Watson Institute for International and Public Affairs
Taubman Center

Alexander Meiklejohn Lecture ─ Kate Shaw '01: The Roberts Court, the Public, and Institutional Legitimacy

Wednesday, October 21, 2020

5:30 p.m. – 6:30 p.m.

Register here to join the webinar. 

The complex relationship between the Supreme Court and the world of politics is on full display in this election year, as the President and Senate push to fill the vacancy left by Justice Ruth Bader Ginsburg’s death. This lecture and discussion will analyze the discourse surrounding the last Supreme Court Term, the Term beginning on October 5, and the ongoing confirmation fight, and probe what we mean when we talk about the Supreme Court’s "institutional legitimacy." 

 

Kate Shaw '01 is a Professor of Law. Before joining Cardozo, Professor Shaw worked in the White House Counsel’s Office as a Special Assistant to the President and Associate Counsel to the President. She clerked for Justice John Paul Stevens of the U.S. Supreme Court and Judge Richard A. Posner of the U.S. Court of Appeals for the Seventh Circuit.
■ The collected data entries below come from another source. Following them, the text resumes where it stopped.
First-principles data

- ilmenite NaBiO3 (R-3): SevenNet-l3i5 (machine-learned potential) cell volume per atom 15 Å³ per atom; vs measured: volume 14.30 Å³/atom (diffraction)
- S3SeZn4 (P-43m): rSCAN calculated energy gap 2.4 eV
- In5N3As2 (I-4m2): PET-OMat-S (machine-learned potential) second-order elastic constant C44 34.42 GPa, Poisson's ratio νH in the Hill approximation 0.344, calculated Vickers hardness (empirical relation) 4.169 GPa, polycrystalline longitudinal sound velocity 4.359 km/s, speed of sound (shear waves, polycrystal) 2.124 km/s, θD from elastic constants 258.4 K
- ZrTiO4 (P-4m2), at 8 GPa: RPBE (remark: doubtful) harmonic mean of the directional hole effective masses 1.553 m_e
- Cs2RbInF6 (Fm-3m), -4.5% uniaxial strain along [111], other dimensions held: PBEsol nearest-neighbor distance averaged over all atoms 2.344 Å, distance from rubidium to the closest atom in its first coordination shell 2.578 Å, d_max from Rb to its first coordination shell 2.578 Å
- AlAsInP (Pmm2), (001) plane strained biaxially by -1.5%: PBEsol calculated energy gap 0.9 eV
- ZrTi3Si4 (P21/m), +2.25% uniaxial strain along [010], other dimensions held: PBE (remark: doubtful: the average over energy may be far from the value at the Fermi level itself, and can even change the other way) DOS within ~0.4 eV of EF 0.413 states/eV per atom
- BaZnF4 (Cmc21), +1% uniaxial strain along [100], other dimensions held: PBEsol (remark: without LO-TO splitting) highest phonon wavenumber at q = 0 (without LO–TO splitting) 465 cm-1
- Al3V3N8 (aluminum vanadium nitride) (R-3m): PBE lattice parameter a 5.817 Å, unit-cell parameter c 14.09 Å, density 4.175 g cm⁻³, nearest-neighbor distance averaged over all atoms 1.882 Å, distance from nitrogen to the closest atom in its first coordination shell 1.814 Å, d_max from N to its first coordination shell 2.029 Å
- Ag3Bi2Ca3P (P-6): PBEsol (remark: doubtful) second-order elastic constant C44 36.45 GPa, Poisson's ratio νH in the Hill approximation 0.282, polycrystalline longitudinal sound velocity 3.772 km/s, speed of sound (shear waves, polycrystal) 2.077 km/s, θD from elastic constants 241.6 K
- La2NiZnSb4 (lanthanum nickel zinc antimonide) (P-4m2): r2SCAN+rVV10 DOS within ~0.2 eV of EF 0.317 states/eV per atom
- Mn-Co compound MnCo6 (Cmcm): MEAM (force field) cell volume per atom 11 Å³ per atom
- W-Rh-Pt compound W6RhPt (P4/mmm): r2SCAN DOS within ~0.2 eV of EF 0.830 states/eV per atom
- InGaN2 (indium gallium nitride) (R3m): PBEsol lowest ω_opt(Γ) (< 0 if imaginary) 102.9 cm-1
- Cd3S5TeZn3 (P3m1): PET-OMAD-S (machine-learned potential) cell volume per atom 23 Å³ per atom
- Nb2S2SeTe (P3m1): PBE DOS within ~0.2 eV of EF 0.996 states/eV per atom
- Sr3NbRu2O9 (Cmmm): MACE-MPA-0 (machine-learned potential) cell volume per atom 13 Å³ per atom
- germanium(II) telluride (F-43m): MACE-MPA-0 (machine-learned potential) (remark: doubtful: it includes the strain energy of another functional's geometry) formation energy from the elements 0.1 eV/atom; vs measured: GeTe (R3m): formation enthalpy -49.6 kJ/mol (at 298 K)
- TiVSi4 (Amm2), +1.5% uniaxial strain along [001]: PBE DOS within ~0.2 eV of EF 0.534 states/eV per atom, strain energy per atom 1.204 meV per atom, uniaxial stress (tension positive) 2.086 GPa
- Ge9C (Cm), +1.5% biaxial strain in the (010) plane: PET-MAD-S 1.6 (machine-learned potential) strain energy per atom 4.666 meV per atom, half-trace of the in-plane stress tensor (compression negative) 2.386 GPa
- MgTl2As2 (magnesium thallium arsenide) (R-3m): PBEsol+D3(BJ) formation energy from the elements -0.1 eV/atom
- wurtzite boron nitride, uniaxial strain ∥ [0001]: +3%, transverse dimensions constant: r2SCAN harmonic mean of the directional hole effective masses 0.662 m_e, strain energy per atom 16.23 meV per atom, uniaxial stress (tension positive) 28.10 GPa
- Pt4Tl2Bi3Br3 (platinum thallium bismuth bromide), ultrathin sheet: HSE06@PBE (remark: doubtful) electron affinity 3.7 eV
- La2FeAlO6 (P4/mmm): r2SCAN (remark: doubtful) formation energy from the elements -3.1 eV/atom
- HfTi3N2 (Pmn21), -2.4% biaxial strain in the (001) plane: PET-OMAD-S (machine-learned potential) cell volume per atom 13 Å³ per atom
- C4Si3Sn (P-43m), (111) plane strained biaxially by +1%: mBJ+SOC harmonic mean of the directional hole effective masses 0.693 m_e
- willemite-II trisilicon tetranitride, pressurized to 20 GPa: PBE static dielectric constant ε0 9; vs measured: Si3N4 (amorphous) at ambient pressure: static permittivity 7.5 (298 K)
- SrTiO3 (P4mm), +1.6% biaxial strain in the (001) plane: GW (G0W0@LDA) calculated minimum direct energy gap 3.679 eV; vs measured: unstrained SrTiO3 (cubic perovskite, Pm-3m): smallest direct gap 3.75 eV
- Mn-Cu-Hg-Al compound Mn3Cu3HgAl5 (P4mm): PBEsol cell volume per atom 13 Å³ per atom
- HfS3 (P21/m), -2% uniaxial strain along [001]: PBE+D3(BJ) strain energy per atom 1.534 meV per atom, uniaxial stress (tension positive) -1.181 GPa
- InAlN2 (indium aluminum nitride) (Pm): PET-OMat-S (machine-learned potential) cell volume per atom 11 Å³ per atom
- body-centered cubic titanium: CHGNet 0.3.0 (machine-learned potential) cell volume per atom 17 Å³ per atom; vs measured: volume 17.68 Å³/atom (298 K, diffraction)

Professor Shaw graduated with a B.A. magna cum laude from Brown University and with a J.D. magna cum laude and Order of the Coif from Northwestern University, where she served as the Editor-in-Chief of the Northwestern University Law Review and won the John Paul Stevens Award. Her scholarly work has appeared, among other places, in the Northwestern University Law Review, the Columbia Law Review, the Cornell Law Review, the Texas Law Review, and the Georgetown Law Journal, and her popular writing has appeared in the New York Times, Slate, and the Take Care blog. She recently edited the book "Reproductive Rights and Justice Stories," with Reva Siegel and Melissa Murray. She also serves as a contributor with ABC News, co-hosts the Supreme Court podcast Strict Scrutiny, and serves as a Public Member of the Administrative Conference of the United States (ACUS).